Schmidt is a Gold Fields “lifer” having joined the group in 1996. He was appointed CFO in 2008 and was became an executive director in 2009. He has agreed to remain as CFO until the Board appoints a suitable replacement for him.
Asked on a media conference call today why he was going at the age of just 56 Schmidt indicated he had decided to opt out of corporate life for a more relaxed and enjoyable lifestyle.
He commented, “my role model here is (former Gold Fields CEO) Nick Holland. Since Nick retired, he has become a totally different person.”
Holland stepped down in 2021 after 13 years as CEO when he reached the mandatory retirement age of 63 and moved to Cape Town.
He was replaced by former Anglo American Platinum CEO Chris Griffith who lasted less than two years on the job before quitting unexpectedly in December 2022 just weeks after Gold Fields had failed in its bid to acquire North American gold producer Yamana.
His resignation shocked the market as there was no fundamental reason for him to quit because of the failure with Yamana where Gold Fields was outbid for the company by Agnico-Eagle.
Gold Fields chairman Yunus Suleman said at the time there had been no bust-up between Griffith and the Gold Fields board and he denied speculation of a major rift. The market was already uneasy with the management situation where three senior Gold Fields executives had quit ahead of the Yamana takeover.
Those were Brett Mattison – executive vice-president of strategy, planning and corporate development, Taryn Leishman – executive vice present and group head of legal and compliance and Avishkar Nagaser – executive vice-president for investor relations and corporate developments.
Gold Fields spokesman Sven Lunsche said at the time “the optics obviously don’t look great ahead of the merger, but there are separate and personal reasons for each resignation.”
Interim CEO Martin Preece today also denied that there was anything going on in the background not known to the market which had triggered all these resignations.
“There’s nothing sinister going on,” he commented.
Preece was appointed interim CEO after Griffith’s departure and is one of the candidates for selection as Gold Fields’s new CEO where an announcement now seems be getting close.

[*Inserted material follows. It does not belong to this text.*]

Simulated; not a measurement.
{"film": "amorphous InGaZnO₄ (cooled at 270 K/ps)", "defect": "an oxygen vacancy", "method": "Plane-wave PAW DFT in VASP 6.6.1, with the potentials In_d, Ga_d_GW, Zn, O and H, at 450 eV, in a periodic amorphous cell of about 72 metal atoms, made self-consistent at the one k-point (¼, ¼, ¼). Each run begins with a rough one in PBEsol, which in a charged cell gives a BRMIX warning, as it starts from neutral atoms. Every run is a single point at a structure that r²SCAN relaxed in our DFT code, in a cell that a learned potential had quenched. A defect's structure is a minimum from a search about one site. It needn't be the lowest there, nor its charge the stable one. The cell has one defect for about 100 O, and a uniform background cancels any charge. Its O are matched to the perfect film's by the least movement, which also names any vacant site, and a distance from the defect is from the nearest of that site and its H. The O K edge is the absorption of X-rays by one O's 1s electron, in the dipole approximation, as the mean of three polarisations. The cell is made self-consistent, without spin, with a whole 1s electron or half of one taken from that O and from the cell, in the meta-GGA r²SCAN or LAK. With that density held, the empty levels are found at four special k-points. A line's energy is its level, plus the cost in total energy of the whole hole in the same functional, plus one constant for each method, which puts crystalline ZnO's highest peak at 537.6 eV, the median of seven published spectra, which span 1.1 eV. Lines are Gaussians, 1 eV wide at half height, and there are no vibrations or excitations of a second electron. Everything is for 528 to 548 eV. The edge is where the cross-section first reaches 0.25 Mb, the mean energy is weighted by it, and a peak is a maximum that stands out by 3% of the highest. An initial-state shift is the depth of r²SCAN's 1s level with no hole, less the mean in the perfect cell. For that, the levels of the half of the atoms that lie furthest from the defect are aligned with the perfect cell's. The O is the hydroxyl's, or at a vacancy the one within 4 Å whose level the vacancy changes most, up or down. It's compared with the O at the same site of the perfect film. A film's spectrum would be the mean over all its O. In, Ga and Zn count as bonded to O within 2.65, 2.35 and 2.5 Å, and to H within 2.45, 2.2 and 2.25, and H to O within 1.3.", "film's_making": "The film is modelled by 8 cubic, periodic and stoichiometric cells of 168 atoms, with no surface and no hydrogen of their own. A learned potential cooled each from a melt, at 270 K/ps from 1,900 to 700 K, at no pressure. r²SCAN relaxed the cells to zero pressure, though a cube keeps a shear stress of about 1 GPa, and aged them: it put a vacancy (neutral, and +2) or a proton at each O, or a hydride beside each metal atom, relaxed, undid that and relaxed again, and kept any form that was over 0.04 eV lower with no O–O or metal–metal bond. A wider search can still find lower ones. A sputtered or ALD film isn't made so, and its structure may differ.", "known_errors": "At three sites in r²SCAN with a whole hole, a 3×3×3 mesh in place of the four k-points changed the cross-section by 1% on average, and moved the edge and peaks by at most 0.1 eV, though a faint peak can come or go. No larger cell was tried, and no second code has repeated a spectrum.", "lab_check": "Six measured peaks of crystalline β-Ga₂O₃, In₂O₃ and Mg(OH)₂ were compared with our nearest ones. On the scale that we had fixed beforehand, from the highest peaks of ZnO and MgO, r²SCAN's with a whole hole were 1.0 eV off on average, or 30% of the peaks' spacing, which misses our bar of 15%. That matched different peaks of MgO, so after seeing the spectra we set the scale here on ZnO alone. On it the miss is 0.5 eV (15%) with a whole hole in either functional, which is no fresh test. Half a hole does as well on the oxides, but gives no separate first peak in the hydroxide. The heights weren't checked, and we found no measured spectrum of a film like these or of a defect.", "series": "O K edges: oxygen vacancies in amorphous InGaZnO₄ (cooled at 270 K/ps)", "cell": {"name": "cell 1, site 158", "atoms_with_no_defect": "In24 Ga24 Zn24 O96", "side_Å": 13.06, "film's_density_g/cm³": 5.75}, "charge": "0", "metals_about_the_vacant_site_in_the_perfect_film": "In2Zn", "atoms_within_4_Å_of_the_defect_or_described_below,_by_their_numbers_in_this_cell,_xyz_in_Å": "the vacant site: 0.00 0.00 0.00; Zn 58: -1.23 1.13 -0.26; In 3: -0.93 -1.11 1.26; In 12: 1.96 1.42 -0.04; O 84: 0.18 2.41 0.57; O 97: 2.49 -0.62 -0.15; O 93: -0.14 -2.81 0.21; Zn 67: 1.47 -2.35 -0.67; O 151: -1.13 1.64 -2.25; Zn 50: 0.26 1.78 2.50; O 136: -2.34 -1.01 -2.03; O 158: -1.16 0.65 3.08; O 106: 2.24 0.98 2.31; O 105: 2.18 1.78 -2.16; O 102: -2.92 2.05 -0.05; O 166: -0.19 -1.98 3.05; O 121: 0.81 -2.75 -2.52; O 114: -3.01 -2.01 1.40; Zn 56: 3.49 -0.34 1.69; In 4: 0.61 1.51 -3.57; Ga 43: -2.58 0.60 -2.91; Zn 61: -3.53 -1.66 -0.53", "O": "atom 84", "is": "the most changed O within 4 Å", "neighbours_(and_how_many_O_each_metal_has)": "Ga at 1.92 Å (4 O), Zn at 2.03 Å (4 O), Zn at 2.07 Å (3 O), In at 2.12 Å (5 O)", "from_the_defect_Å": 2.48, "in_the_perfect_film": "Ga at 1.87 Å (4 O), Zn at 1.98 Å (4 O), Zn at 2.07 Å (4 O), In at 2.20 Å (6 O)", "moved_from_there_Å": 0.17, "initial-state_shift_in_r²SCAN_eV": 0.74, "of_which_the_change_from_the_perfect_film_eV": 0.59, "absorption_in_the_perfect_film": {"cross-section_in_Mb_at_every_0.5_eV_from_528_eV": {"r²SCAN, whole hole": "0.00 0.00 0.00 0.00 0.00 0.00 0.01 0.04 0.11 0.28 0.53 0.74 0.89 0.94 0.87 0.87 0.89 0.90 0.91 0.98 1.11 1.07 0.86 0.71 0.63 0.54 0.48 0.40 0.34 0.28 0.24 0.25 0.29 0.30 0.29 0.28 0.29 0.28 0.29 0.31 0.31", "r²SCAN, half a hole": "0.00 0.00 0.00 0.00 0.00 0.01 0.03 0.08 0.17 0.31 0.48 0.64 0.79 0.82 0.81 0.87 0.90 0.90 0.94 1.11 1.32 1.29 1.19 1.12 0.94 0.81 0.70 0.57 0.45 0.35 0.33 0.35 0.36 0.34 0.34 0.35 0.34 0.34 0.34 0.33 0.34", "LAK, whole hole": "0.00 0.00 0.00 0.00 0.00 0.00 0.01 0.04 0.13 0.30 0.53 0.73 0.90 0.95 0.87 0.86 0.86 0.86 0.87 0.93 1.04 1.02 0.85 0.70 0.59 0.51 0.45 0.38 0.32 0.27 0.24 0.25 0.29 0.29 0.27 0.28 0.29 0.28 0.29 0.30 0.31"}, "peaks_in_eV_(and_Mb)": {"r²SCAN, whole hole": "534.4 (0.95), 538.2 (1.12)", "r²SCAN, half a hole": "538.2 (1.34)", "LAK, whole hole": "534.3 (0.95), 538.2 (1.05)"}, "edge_eV": {"r²SCAN, whole hole": 532.42, "r²SCAN, half a hole": 532.31, "LAK, whole hole": 532.37}, "mean_energy_eV": {"r²SCAN, whole hole": 538.45, "r²SCAN, half a hole": 538.82, "LAK, whole hole": 538.4}}, "absorption_with_the_defect": {"cross-section_in_Mb_at_every_0.5_eV_from_528_eV": {"r²SCAN, whole hole": "0.00 0.00 0.00 0.00 0.00 0.00 0.03 0.13 0.28 0.43 0.59 0.71 0.76 0.81 0.86 0.86 0.90 0.94 1.02 1.11 1.07 0.93 0.81 0.69 0.60 0.53 0.47 0.40 0.33 0.28 0.24 0.21 0.21 0.25 0.27 0.26 0.26 0.27 0.26 0.27 0.28", "r²SCAN, half a hole": "0.00 0.00 0.00 0.00 0.00 0.02 0.07 0.19 0.35 0.49 0.60 0.65 0.70 0.78 0.82 0.88 0.94 0.95 1.04 1.23 1.32 1.28 1.15 1.03 0.90 0.77 0.66 0.54 0.44 0.36 0.29 0.27 0.29 0.31 0.30 0.31 0.31 0.30 0.30 0.30 0.32", "LAK, whole hole": "0.00 0.00 0.00 0.00 0.00 0.00 0.04 0.16 0.30 0.44 0.59 0.68 0.73 0.82 0.89 0.87 0.86 0.88 1.00 1.07 1.01 0.88 0.77 0.67 0.57 0.50 0.44 0.38 0.31 0.27 0.24 0.21 0.22 0.25 0.26 0.25 0.26 0.26 0.25 0.26 0.28"}, "peaks_in_eV_(and_Mb)": {"r²SCAN, whole hole": "537.6 (1.11)", "r²SCAN, half a hole": "538.0 (1.32)", "LAK, whole hole": "537.5 (1.07)"}, "edge_eV": {"r²SCAN, whole hole": 531.89, "r²SCAN, half a hole": 531.7, "LAK, whole hole": 531.81}, "mean_energy_eV": {"r²SCAN, whole hole": 538.19, "r²SCAN, half a hole": 538.47, "LAK, whole hole": 538.13}}, "change_from_the_perfect_film_eV": {"edge": {"r²SCAN, whole hole": -0.54, "r²SCAN, half a hole": -0.6, "LAK, whole hole": -0.55}, "mean energy": {"r²SCAN, whole hole": -0.26, "r²SCAN, half a hole": -0.35, "LAK, whole hole": -0.27}}, "run_times": ["r²SCAN ground state, with core levels and field gradients, in VASP, 2 runs (167 to 168 atoms): 793 to 1,081 s each on 16 vCPUs (AMD EPYC).", "r²SCAN single point with a core hole, and its absorption at that density, in VASP, 2 runs (167 to 168 atoms): 1,678 to 3,269 s each on 16 vCPUs (AMD EPYC, Intel Xeon).", "r²SCAN single point with half a core hole, and its absorption at that density, in VASP, 2 runs (167 to 168 atoms): 1,686 to 2,244 s each on 16 vCPUs (AMD EPYC, Intel Xeon).", "LAK single point with a core hole, and its absorption at that density, in VASP, 2 runs (167 to 168 atoms): 2,010 to 2,290 s each on 16 vCPUs (AMD EPYC).", "LAK ground state, with core levels and field gradients, in VASP, 2 runs (167 to 168 atoms): 804 to 1,327 s each on 16 vCPUs (AMD EPYC, Intel Xeon)."]}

According to the interim results statement “the Board has held a first round of interviews with the short-listed candidates with final interviews planned for September.”
The interim results to end-June are good and show that Preece has kept a tight rein on the operations in addition to closing two important corporate deals – the proposed JV between the group’s Tarkwa mine and AngloGold Ashanti’s Iduapriem mine in Ghana as well as the partnership with Osisko Mining to develop the Windfall project in Canada.
Gold Fields shares initially plunged 10% in trading on the JSE after the release of these results but then turned around sharply rising 16%.